Hefty enhancement of cosmological constraints from the DES Y1 data using a hybrid effective field theory approach to galaxy bias

2021 
We present a re-analysis of cosmic shear and galaxy clustering from first-year Dark Energy Survey data (DES Y1), making use of a Hybrid Effective Field Theory (HEFT) approach to model the galaxy-matter relation on weakly non-linear scales, initially proposed in [1]. This allows us to explore the enhancement in cosmological constraining power enabled by extending the galaxy clustering scale range typically used in projected large-scale structure analyses. Our analysis is based on a recomputed harmonic-space data vector and covariance matrix, carefully accounting for all sources of mode-coupling, non-Gaussianity and shot noise, which allows us to provide robust goodness-of-fit measures. We use the AbacusSummit suite of simulations to build an emulator for the HEFT model predictions.

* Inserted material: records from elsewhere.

Ti4CdAu (Pmmn), 2 + 2 superlattice
functional: DFT (PBEsol)
remark: doubtful: it relaxed to a cell whose proportions differ from the given one's by over 8%
θD from elastic constants: 294.9 K

Ac2H2ClFI2 (#160), 1/1 SL
functional: r2SCAN+D3(BJ)
atomic volume: 25.7 Å³ per atom

Co2Ta (#227)
functional: AM05
remark: doubtful: the smearing may have much effect on the result
magnetic moment per atom: 0.00 Bohr magnetons per atom

SrLaLiSTe2 (Cmcm)
functional: DFT (r2SCAN)
atomic volume: 29.6 Å³ per atom

InB2 (#191)
functional: OFR2
ΔEf: 0.47 eV/atom

Co8RhIr (#10), 1/1 SL
functional: PET-OMat-S (machine-learned potential)
shear modulus (VRH average): 91.98 GPa
Young's modulus (Voigt–Reuss–Hill average): 232.4 GPa
ν (Hill average): 0.264
polycrystalline longitudinal sound velocity: 5.129 km/s
polycrystalline transverse sound velocity: 2.907 km/s
θD from elastic constants: 424.0 K

Ir2FeCr (#25)
functional: DFT (PBEsol)
ΔEf: -0.19 eV/atom

Cd2Zn2Ca2Ba (#166)
functional: PET-MAD-S 1.6 (machine-learned potential)
ΔEf: -0.25 eV/atom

We find that this model can explain the galaxy clustering and shear data up to wavenumbers kmax∼ 0.6 Mpc-1. We constrain (S8,Ωm) = (0.786± 0.020,0.273+0.030-0.036) at the fiducial kmax∼ 0.3 Mpc-1, improving to (S8,Ωm) = (0.786+0.015-0.018,0.266+0.024-0.027) at kmax∼ 0.5 Mpc-1. This represents a ∼10% and ∼35% improvement on the constraints derived respectively on both parameters using a linear bias relation on a reduced scale range (kmax≲0.15 Mpc-1), in spite of the 15 additional parameters involved in the HEFT model. We investigate whether HEFT can be used to constrain the Hubble parameter and find H0= 70.7-3.5+3.0 km s-1 Mpc-1. Our constraints are investigative and subject to certain caveats discussed in the text.